On 10/01/2014 09:01 PM, Eddy Westbrook wrote:
> The nondep_AC axiom below is, I think, equivalent to the Type-Theoretic 
> Description Axiom (TTDA), which is this:
>
> Definition TTDA : Type :=
>    forall (A B : Type) (P : A -> B -> Prop),
>      (forall (a : A), exists b, P a b) ->
>      (exists f, forall (a : A), P a (f a)).

That looks like Coq.Logic.ClassicalChoice.choice.

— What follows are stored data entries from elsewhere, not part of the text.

Relaxed structures from a DFT study of H on S's site in free-standing monolayer 1T-PtS2

They can include metastable forms and reference structures, such as a clean host or a free molecule. Learned potentials proposed many of the starting structures, and made any amorphous part.

A slab (HPt25S49, charge +2, net moment 1 μB), relaxed in r2SCAN+rVV10:
75
Lattice="17.6178 0 0 -8.8089 15.2574 0 0 0 18" pbc="T T F"
S 1.816 0.987 7.655
S 15.863 1.034 7.695
S -0.009 4.056 7.697
S 5.303 1.013 7.775
S 8.811 1.022 7.802
S 12.339 1.018 7.794
S 3.445 4.028 7.845
S 7.023 4.076 7.838
S 10.566 4.076 7.812
S 14.13 4.051 7.807
S -1.76 7.117 7.798
S 1.763 7.11 7.796
S 8.79 7.133 7.85
S 12.324 7.125 7.816
S -3.527 10.169 7.807
S 0.008 10.168 7.81
S 3.529 10.167 7.823
S 10.552 10.193 7.843
S -5.274 13.21 7.778
S -1.75 13.216 7.801
S 1.769 13.216 7.812
S 5.296 13.226 7.795
S 8.805 13.311 7.847
S 5.259 7.112 7.857
S 7.04 10.198 7.861
Pt -1.739 3.038 8.937
Pt 10.581 0.001 9.034
Pt 14.12 0.018 9
Pt 0.047 0.146 8.977
Pt 1.666 2.942 8.973
Pt 5.247 3.039 9.048
Pt 12.351 3.062 9.022
Pt -0.003 6.072 9.002
Pt 14.095 6.084 9.026
Pt -1.758 9.147 9.038
Pt -5.28 15.256 8.986
Pt -1.758 15.252 9.046
Pt 8.804 3.058 9.061
Pt 3.485 6.065 9.075
Pt 7.027 6.106 9.091
Pt 10.563 6.107 9.074
Pt 1.763 9.145 9.055
Pt 5.279 9.155 9.091
Pt 8.797 9.172 9.096
Pt 12.323 9.16 9.067
Pt -7.057 12.248 9.054
Pt -3.517 12.207 9.05
Pt 0.006 12.202 9.051
Pt 3.533 12.208 9.053
Pt 7.06 12.259 9.079
H 0.289 1.837 9.754
S 3.449 2.003 10.262
S 7.026 2.038 10.269
S 10.595 2.049 10.274
S 14.159 2.043 10.254
S -1.736 5.025 10.256
S 1.686 4.979 10.264
S 5.254 5.06 10.327
S 8.802 5.089 10.319
S 12.338 5.082 10.298
S -3.524 8.111 10.279
S -0.003 8.1 10.28
S 3.508 8.109 10.304
S 7.038 8.142 10.345
S 10.564 8.142 10.32
S -5.299 11.209 10.275
S -1.761 11.182 10.297
S 1.767 11.185 10.3
S 5.3 11.214 10.303
S 8.814 11.231 10.332
S 0.008 14.245 10.294
S -7.057 14.325 10.265
S -3.541 14.253 10.282
S 3.556 14.262 10.278
S 7.102 14.362 10.262

A slab (HPt25S49, charge +1), relaxed in r2SCAN+rVV10:
75
Lattice="17.6178 0 0 -8.8089 15.2574 0 0 0 18" pbc="T T F"
S 1.811 0.989 7.664
S 15.856 1.031 7.714
S -0.012 4.062 7.714
S 5.302 1.017 7.772
S 8.814 1.021 7.808
S 12.335 1.02 7.786
S 3.449 4.035 7.844
S 14.129 4.049 7.827
S 7.027 4.072 7.831
S 10.569 4.072 7.82
S -1.762 7.117 7.787
S 1.76 7.109 7.807
S 8.79 7.132 7.848
S 12.329 7.12 7.821
S -3.524 10.166 7.808
S 0.004 10.167 7.818
S 3.525 10.171 7.834
S 10.558 10.188 7.832
S -5.277 13.209 7.773
S -1.752 13.218 7.807
S 1.768 13.222 7.818
S 5.294 13.23 7.807
S 8.801 13.305 7.844
S 5.258 7.115 7.857
S 7.038 10.199 7.857
Pt 7.05 0 9.042
Pt 10.58 0.005 9.049
Pt 14.113 0.018 9.015
Pt 0.043 0.129 8.976
Pt -1.738 3.037 8.954
Pt 1.674 2.951 8.975
Pt 5.25 3.042 9.045
Pt 12.351 3.057 9.039
Pt -0.006 6.078 9.016
Pt 14.099 6.084 9.039
Pt -1.762 9.144 9.049
Pt -7.057 12.242 9.046
Pt -3.522 12.203 9.043
Pt -5.274 15.251 8.989
Pt 8.803 3.053 9.061
Pt 3.488 6.063 9.074
Pt 7.029 6.102 9.09
Pt 10.565 6.107 9.072

O 8.697 2.614 5.526
O 8.28 0.032 5.552
O 0.345 1.408 5.598
O 3.318 1.573 5.698
Si 5.746 4.946 5.736
O 3.46 8.271 5.935
Si 4.845 2.131 5.972
O 9.864 5.05 6.029
Si 5.002 7.804 6.01
Si 6.719 10.214 5.957
Si 9.296 1.217 6.102
Si 8.514 4.124 6.084
Si 1.825 1.175 6.276
O 1.703 10.051 6.282
O 1.164 7.209 6.487
Si 2.095 8.552 6.762
Si 0.31 5.913 7.061
O 5.679 4.941 7.369
O 5.481 2.404 7.482
O 1.847 2.175 7.564
O 7.958 3.794 7.58
O 5.318 7.782 7.61
O 6.62 9.999 7.594
O 9.252 0.925 7.731
O 1.253 4.799 7.793
Si 6.4 3.652 8.053
O 9.771 6.56 8.086
O 2.117 8.838 8.36
Si 1.799 3.466 8.542
Si 5.643 9.071 8.543
O 8.858 8.914 8.76
O 4.357 10.012 8.861
Si 9.343 1.054 9.282
Si 9.505 7.533 9.274
O 3.192 3.93 9.39
O 0.178 0.162 9.636
O 6.41 3.42 9.61
Si 1.2 9.371 9.636
O 9.16 2.563 9.809
O 0.972 3.155 9.902
O 6.484 8.763 9.876
O 7.997 0.491 10.019
O 8.305 6.732 10.008
O 0.357 7.997 10.113
Si 7.951 9.359 10.13
Si 3.921 9.852 10.509
O 2.297 9.875 10.67
Si 10.168 3.299 10.85
Si 3.549 4.333 10.954
O 9.787 4.896 11.017
O 4.022 5.871 11.133
O 4.297 8.386 11.101
Si 6.351 3.395 11.203
Si 8.375 5.697 11.228
O 4.554 0.524 11.342
O 4.771 3.429 11.587
O 7.119 4.777 11.582
O 8.577 9.206 11.591
O 6.895 2.191 12.093
O 2.383 4.059 12.063
Si 4.184 7.16 12.156
O 9.948 2.601 12.268
Yb 8.439 0.686 12.47
O 8.52 6.659 12.485
La 0.364 6.992 13.143
O 2.837 7.339 13.082
Yb 5.155 1.184 13.169
O 5.458 7.106 13.204
Si 2.361 4.145 13.709
O 6.823 0.1 13.761
O 9.967 0.686 13.938
O 0.997 4.941 14.039
Hf 7.324 6.59 14.087
O 3.708 4.782 14.34
O 2.088 2.671 14.383
O 3.697 10.414 14.5
O 6.777 4.836 14.688
O 0.422 8.724 14.715
La 10.042 3.015 14.787
O 9.292 6.351 14.771
O 4.804 2.276 15.099
Si 10.435 10.231 15.144
La 3.528 8.04 15.315
O 7.341 8.005 15.53
Hf 2.966 1.295 15.6
O 8.005 2.082 15.586
Hf 5.157 4.191 15.575
Yb 6.98 10.384 15.82
O 1.132 0.53 15.907
O 9.082 9.934 16.018
Yb 9.451 7.765 16.288
O 4.984 6.204 16.554
O 5.299 9.047 16.628
O 1.937 7.205 16.832
O 10.101 2.873 17.214
O 3.807 3.72 17.222
Hf 6.445 7.656 17.43
Hf 7.876 2.474 17.503
O 8.197 6.464 17.507
O 3.398 0.95 17.598
O 6.331 1.168 17.622
O 6.233 3.784 17.578
O 0.035 8.819 17.916
Hf 4.847 2.243 18.344
Hf 4.379 5.377 18.316
O 7.699 8.842 18.537
O 8.872 0.988 18.706
Hf 1.451 7.555 18.667
Hf 10.311 2.46 19.102
O 2.555 5.691 19.146
O 5.775 6.604 19.084
O 2.704 8.934 19.099
O 2.058 2.463 19.199
O 8.522 3.525 19.159
Hf 9.339 9.579 19.296
Hf 2.678 0.342 19.412
La 8.069 5.656 19.533
O 4.55 3.963 19.821
O 0.518 0.581 19.992
O 4.489 0.966 19.955
O 0.379 4.22 20.139
O 10.32 7.734 20.099
Hf 2.415 3.994 20.266
O 3.737 2.511 21.713
O 8.988 2.507 21.712
O 3.739 6.004 21.708
O 8.987 6.009 21.708
O 3.737 9.521 21.705
O 8.985 9.519 21.704
O 1.012 2.509 21.911
O 6.263 2.506 21.902
O 1.01 6.006 21.905
O 6.261 6.002 21.909
O 1.01 9.511 21.901
O 6.259 9.506 21.905
Hf 5.144 0.756 22.194
Hf 10.394 0.759 22.196
Hf 5.144 4.253 22.199
Hf 10.396 4.256 22.2
Hf 5.15 7.754 22.195
Hf 10.397 7.759 22.192
Hf 2.481 2.508 23.299
Hf 7.727 2.504 23.294
Hf 2.482 6.006 23.29
Hf 7.732 6.003 23.293
Hf 2.481 9.511 23.289
Hf 7.732 9.508 23.29
O 1.328 0.756 23.723
O 3.77 0.759 23.667
O 6.577 0.756 23.72
O 9.019 0.756 23.669
O 1.331 4.26 23.725
O 3.772 4.258 23.671
O 6.58 4.252 23.724
O 9.02 4.258 23.668
O 1.335 7.759 23.713
O 3.774 7.76 23.66
O 6.585 7.754 23.72
O 9.024 7.76 23.661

> TTDA has some sort of non-constructive content, in that it, with 
> propositional Excluded Middle, allows you to prove informative Excluded 
> Middle. I am not what TTDA just by itself allows, however.
>
> -Eddy
>
> On Oct 1, 2014, at 5:29 AM, Pierre-Marie Pédrot 
> <pierre-marie.pedrot AT inria.fr>
>  wrote:
>
> > On 30/09/2014 22:47, Jonathan wrote:
> > > Anyone seen it before?
> > It seems instead equivalent to a weak form of a non-dependent axiom of
> > choice, rather than to excluded middle :
> >
> > Definition nondep_AC := forall A B, (A -> inhabited B) -> inhabited (A
> > -> B).
> > Definition escape := forall A, inhabited (inhabited A -> A).
> >
> > Lemma dir : nondep_AC -> escape.
> > Proof.
> > intros ac A; apply ac; trivial.
> > Qed.
> >
> > Lemma rev : escape -> nondep_AC.
> > Proof.
> > intros esc A B f.
> > destruct (esc B) as [g].
> > constructor; auto.
> > Qed.
> >
> > PMP